- ACTIVITIES
1: According to the blog posts below, why will the writer never delete the albums David and Madras Cafe, despite never pulling them up to listen to by themselves? Answer in one sentence.
2: Do these statements agree with the blog posts? For each, answer yes or no and quote the deciding words exactly. (a) The writer finds meeting people from high school weird. (b) The writer considers people watching fun only when it involves South Asian people. (c) The writer's ears were pierced when the writer was less than an hour old.

Start of QUOTED PASSAGE

Sunday, August 31, 2014

Where we live up to this blog's name

A.k.a., thoughts that meander, a.k.a., thoughts I've wanted to tweet, but didn't, because they were too long/awkward/I forgot.

The more places I go, the more people I meet (or, you know, observe/eavesdrop on), the more I agree with Miss Marple. Human nature really is the same everywhere.

If you're livetweeting how much fun you're having, I feel like you're doing it wrong.

David and Madras Cafe are both albums I will never pull up to listen to by themselves, but I will also never delete because I love their songs when they pop up on shuffle.

Do y'all ever look into the rearview mirror while driving and suddenly see no cars at all and wonder if an abyss opened up and swallowed all the cars that were there minutes ago?

I hope I never lose the thrill I always get when I look out of the window of an airplane. I hope I never get that jaded with air travel. I hope that when I'm 60, a six-year-old sits next to me and asks if she can have my window seat, and just as I did at 24, I look at her and say no. Because I love window seats.

There seems to be a very high correlation between someone moving to Amreeka (or anywhere phoren, really) and the number of photos they post on FB going up dramatically. Did I do that too?

Meeting people I went to high school with is weird. I don't know why I do it. (Except the two of you who read this thing. I heart you two.)

People watching is so much fun. It's a little more fun when it's South Asian people, because I (usually) have more context to what they're doing and saying, but honestly it's fun no matter who I'm watching (because see thought #1 above).

There are some parts of your life you can't share with anyone. Do y'all have those? Not even with your closest friends. Because sharing them accurately means sharing a whole load of context and history, all of which is not always yours to share. And not sharing them accurately means you just get a whole lot of eye rolls. And the one, maybe two, people you could share them accurately with have either heard it too many times, or are caught between a rock and a hard place, and in either case, can't really help.

There were more, but I forgot.

Saturday, August 16, 2014

On my obsession with earrings

A friend recently told me she's never seen me wear the same pair of earrings twice. This seemed strange to me at first, because I have certain favourites that I repeat all the time, but also entirely possible once I thought about it, because I do have a needlessly enormous collection of earrings.

My mother claims she's never seen me without earrings - when I was born, they took me away to bathe me etc., but before bringing me back, they brought a tray of earrings that my mother was expected to choose a pair from in her groggy state, pierced my less than an hour old ears, and so the first time I was ever put in my mother's arms, I was wearing earrings.

End of QUOTED PASSAGE
Start of DATASET EXCERPT

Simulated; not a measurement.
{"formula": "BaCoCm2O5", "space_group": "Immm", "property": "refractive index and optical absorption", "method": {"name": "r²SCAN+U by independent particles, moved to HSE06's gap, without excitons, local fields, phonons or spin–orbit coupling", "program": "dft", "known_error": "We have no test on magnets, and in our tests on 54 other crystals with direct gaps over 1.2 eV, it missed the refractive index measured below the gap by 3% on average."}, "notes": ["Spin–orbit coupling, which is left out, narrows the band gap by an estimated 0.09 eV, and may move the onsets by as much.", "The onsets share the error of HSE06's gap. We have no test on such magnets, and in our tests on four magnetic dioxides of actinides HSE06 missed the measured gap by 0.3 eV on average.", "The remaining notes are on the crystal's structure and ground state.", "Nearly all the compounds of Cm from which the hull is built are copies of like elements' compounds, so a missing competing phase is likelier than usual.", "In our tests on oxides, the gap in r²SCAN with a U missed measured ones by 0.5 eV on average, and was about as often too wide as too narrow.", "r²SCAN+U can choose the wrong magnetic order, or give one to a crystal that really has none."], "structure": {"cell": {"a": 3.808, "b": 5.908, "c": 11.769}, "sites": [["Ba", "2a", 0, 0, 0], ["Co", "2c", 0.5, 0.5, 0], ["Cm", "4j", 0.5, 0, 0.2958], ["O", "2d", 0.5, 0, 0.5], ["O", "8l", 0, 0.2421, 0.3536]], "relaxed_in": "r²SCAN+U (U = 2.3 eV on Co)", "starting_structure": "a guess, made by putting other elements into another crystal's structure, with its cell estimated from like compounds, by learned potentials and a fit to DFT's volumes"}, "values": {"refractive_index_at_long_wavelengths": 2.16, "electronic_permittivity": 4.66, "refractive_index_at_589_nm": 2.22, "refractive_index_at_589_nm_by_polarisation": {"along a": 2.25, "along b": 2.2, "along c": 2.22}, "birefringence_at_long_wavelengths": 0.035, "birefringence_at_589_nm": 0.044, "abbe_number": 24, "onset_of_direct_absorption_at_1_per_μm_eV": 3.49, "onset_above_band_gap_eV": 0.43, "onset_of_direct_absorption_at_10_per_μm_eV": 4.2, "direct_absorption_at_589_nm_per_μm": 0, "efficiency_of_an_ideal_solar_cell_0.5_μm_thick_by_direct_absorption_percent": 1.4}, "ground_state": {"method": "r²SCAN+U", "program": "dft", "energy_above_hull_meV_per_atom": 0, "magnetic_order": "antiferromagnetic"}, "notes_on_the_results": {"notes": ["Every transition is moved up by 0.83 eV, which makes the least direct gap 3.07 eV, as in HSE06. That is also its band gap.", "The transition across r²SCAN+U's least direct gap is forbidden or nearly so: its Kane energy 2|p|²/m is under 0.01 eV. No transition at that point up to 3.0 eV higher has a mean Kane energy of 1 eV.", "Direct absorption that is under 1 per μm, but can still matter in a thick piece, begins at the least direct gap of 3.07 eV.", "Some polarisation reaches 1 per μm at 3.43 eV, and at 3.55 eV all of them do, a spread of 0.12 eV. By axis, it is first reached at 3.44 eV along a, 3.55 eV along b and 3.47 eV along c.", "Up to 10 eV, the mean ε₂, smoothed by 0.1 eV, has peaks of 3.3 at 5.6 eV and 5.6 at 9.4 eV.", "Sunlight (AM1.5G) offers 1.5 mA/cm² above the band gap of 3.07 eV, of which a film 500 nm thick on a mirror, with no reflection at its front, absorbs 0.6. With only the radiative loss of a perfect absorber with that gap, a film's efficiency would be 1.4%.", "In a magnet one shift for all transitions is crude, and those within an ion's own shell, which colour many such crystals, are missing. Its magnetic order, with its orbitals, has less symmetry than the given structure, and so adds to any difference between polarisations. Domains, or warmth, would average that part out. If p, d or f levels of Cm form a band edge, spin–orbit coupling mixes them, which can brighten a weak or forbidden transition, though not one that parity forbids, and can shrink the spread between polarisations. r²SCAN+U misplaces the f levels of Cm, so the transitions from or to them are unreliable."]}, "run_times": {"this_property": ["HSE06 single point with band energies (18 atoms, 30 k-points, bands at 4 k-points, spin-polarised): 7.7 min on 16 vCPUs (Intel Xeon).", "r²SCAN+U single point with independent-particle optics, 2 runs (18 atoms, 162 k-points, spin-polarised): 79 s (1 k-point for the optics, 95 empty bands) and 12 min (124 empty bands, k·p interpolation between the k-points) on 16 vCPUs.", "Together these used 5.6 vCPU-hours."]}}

End of DATASET EXCERPT

- TASK-BY-TASK RESULTS
1: The writer loves their songs when they pop up on shuffle.

2:
(a) Yes: "Meeting people I went to high school with is weird."
(b) No: "honestly it's fun no matter who I'm watching"
(c) Yes: "pierced my less than an hour old ears"